Keep it simple, stupid.

What we want is some simple model of an XML document that covers 99%
of daily use. We want to be able to easily generate some simple
"readable" RDF from any XML document such that we can actually use the
resulting format for useful things.

So this is about data extraction, as usual, not pedantic nitpickingly
obfuscatory specification-oriented completeness.

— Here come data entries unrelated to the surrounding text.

First-principles data

| Crystal | Space group | Case | measured | Method | Remark | Result |
|---|---|---|---|---|---|---|
| CaSrTi2O6 | Pmm2 | +2.25% uniaxial strain along [100] | - | DFT (PBE) | - | atomic volume 12.3 Å³ per atom |
| monoclinic HfSeTe | #12 | -0.5% uniaxial strain along [010] | - | PBE+D3(BJ) | - | lattice parameter a 14.26 Å; unit cell dimension b 3.787 Å; c-axis lattice parameter 6.594 Å; calculated density 7.984 g/cm3; average nearest-neighbor distance 2.731 Å; d_min(Te–first shell) 2.884 Å |
| InGa3Al2N6 | Cm | +3% biaxial strain in the (010) plane | - | SCAN | doubtful | hole effective mass (harmonic mean over directions) 0.605 m_e |
| body-centered tetragonal ZnO | - | -1% uniaxial strain along [001] | - | RPBE | - | min. optical phonon freq. at Γ (imag. as negative) 58.26 cm-1 |
| La2TiO5 | Pnma | +2.4% uniaxial strain along [100] | - | r2SCAN meta-GGA | - | strain energy 3.132 meV per atom; σ (uniaxial, tension positive) 2.900 GPa |
| trigonal ZrSiC₂ | #156 | - | - | PET-OMat-S (machine-learned potential) | - | enthalpy of formation -0.05 eV per atom |
| LuPrSn6 | P4/mmm | +1.6% biaxial strain in the (001) plane | - | DFT (PBE) | - | DOS within ~0.2 eV of E_F 0.950 states/eV per atom; spin polarisation near the Fermi level 45.16 %; highest spin moment of any atom 2.112 μB; strain energy 1.798 meV per atom; mean in-plane normal stress in the tension-positive convention 0.899 GPa |
| rock-salt NbC | #225 | - | formation enthalpy -140.6 kJ/mol, or -0.7286 eV/atom (fcc, 298 K) | DFT (PBE) | - | enthalpy of formation -0.64 eV per atom |
| orthorhombic Fe₅Ni | #65 | -0.75% biaxial strain in the (001) plane | - | EAM (force field) | - | strain energy 1.524 meV per atom; mean in-plane normal stress in the tension-positive convention -2.907 GPa |
| tetragonal Hf₂Ag | #139 | - | - | RPBE | - | enthalpy of formation -0.11 eV per atom |
| trigonal Li₆TiCr₂F₁₈ | #164 | - | - | PBE+U | - | lattice parameter a 8.711 Å; c-axis lattice parameter 4.492 Å |
| hexagonal AlMoGeN | #187 | at 1.5 GPa | - | rev-vdW-DF2 | doubtful | c-axis lattice parameter 15.37 Å |
| Ti4SeS7 | - | sheet, +0.75% uniaxial strain along a shortest lattice vector | - | DFT (PBEsol) | - | z_max − z_min of the atomic positions 3.043 Å |
| monoclinic PtNi₇Ge₂Si₆ | #6 | +1.2% biaxial strain in the (010) plane | - | DFT (PBEsol) | - | maximum first-shell bond length around silicon 2.756 Å; out-of-plane strain normal to (010) -1.452 % |
| trigonal GeSi₂C₃ | #156 | - | - | DFT (PBE) | - | hole effective mass (harmonic mean over directions) 0.509 m_e |
| trigonal ZrHf₂C₂Si | #156 | -3.6% biaxial strain in the (0001) plane, other dimensions held | - | DFT (PBE) | - | DOS within ~0.2 eV of E_F 0.238 states/eV per atom |
| LiInO2 | P4/mmm | at 15 GPa | - | vdW-DF2 | - | DOS within ~0.2 eV of E_F 0.110 states/eV per atom |
| tetragonal SrCaGa₂H₂F₈ | #139 | +2% biaxial strain in the (100) plane | - | PBE0@PBE | - | calculated E_g 6.97 eV |
| Mn2NiZnAl4 | Pmmm | - | - | DFT (PBE) | - | enthalpy of formation -0.28 eV per atom |
| monoclinic GeSn₂N₄ | #11 | +3% uniaxial strain along [001], other dimensions held | - | r2SCAN meta-GGA | - | average nearest-neighbor distance 1.937 Å; d_min(N–first shell) 1.846 Å; maximum first-shell bond length around nitrogen 2.082 Å |
| monoclinic Sr₂MgTeO₆ | #12 | - | - | DFT (PBEsol) | - | lattice parameter a 9.686 Å; unit cell dimension b 5.591 Å; c-axis lattice parameter 5.637 Å; calculated density 5.652 g/cm3; average nearest-neighbor distance 2.064 Å; angle β between the conventional lattice vectors a and c 125.4 ° |
| monoclinic GeSi₃ | #8 | - | - | r2SCAN meta-GGA | doubtful: it includes the strain energy of another functional's geometry | enthalpy of formation 0.01 eV per atom |
| LiGaGe | P63mc | +2% biaxial strain in the (0001) plane, other dimensions held | - | DFT (PBE) | - | DOS within ~0.2 eV of E_F 0.104 states/eV per atom |
| ScGe2SbTe5 | P3m1 | -1% biaxial strain in the (0001) plane | - | rev-vdW-DF2 | - | lattice parameter a 4.173 Å; c-axis lattice parameter 17.19 Å; calculated density 6.087 g/cm3; average nearest-neighbor distance 2.922 Å; d_min(Sb–first shell) 2.966 Å; maximum first-shell bond length around antimony 3.256 Å |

It's interesting that XMLTRAMP uses __call__ for non-namespaced
attributes. It's a shame about XML namespace partitioning. Anyway, all
we really need is:-

:Element rdfs:subClassOf
     [ owl:onProperty :content; owl:allValuesFrom rdfs:Literal ] .
:RootElement rdfs:subClassOf :Element .
:Attribute a rdfs:Class; rdfs:subClassOf
     [ owl:onProperty :content; owl:allValuesFrom :ContentList ] .
:name rdfs:domain :Element, :Attribute; rdfs:range :QName .
:attributes rdfs:domain :Element; rdfs:range :AttributeList .
:content rdfs:domain :Element, :Attribute .
:QName _:example ("http://www.w3.org/1999/xhtml" "html") .
:AttributeList rdfs:comment "list of Attributes" .
:ContentList rdfs:comment "mixture of literals an Elements" .

Okay, but that's fairly obvious stuff. The exciting thing comes from
actually querying the data...

The problem is that we want to be able to access the data easily. We
want to be able to:-

* Get all attributes/child elements of an element according to some
template.
* Get a particular index or slice of child elements.
* Get the content of an element as an XMLLiteral.

So in short we need a set of DOM/TRAMP/whatever builtins for this sort
of stuff.

Hmm. There was a point to this rant, but it seems to have eluded me or
failed to materialize. Oh, I guess I want to write an RSS crawler in
RDF. Need HTTP mechanisms for that, though, and there's no way that'll
work in N3. Which reminds me that the Semantic Web needs an RDF
programming language.

Mmm... www-archive.

[1] http://www.aaronsw.com/2002/xmltramp/
[2] http://www.intertwingly.net/wiki/pie/
[3] http://backend.userland.com/rss2
[4] http://www.w3.org/2000/10/swap/infoset/xmod67
[5] http://infomesh.net/2002/03-10xslir/

--
Sean B. Palmer, <http://purl.org/net/sbp/>
"phenomicity by the bucketful" - http://miscoranda.com/

Received on Tuesday, 1 July 2003 02:35:59 UTC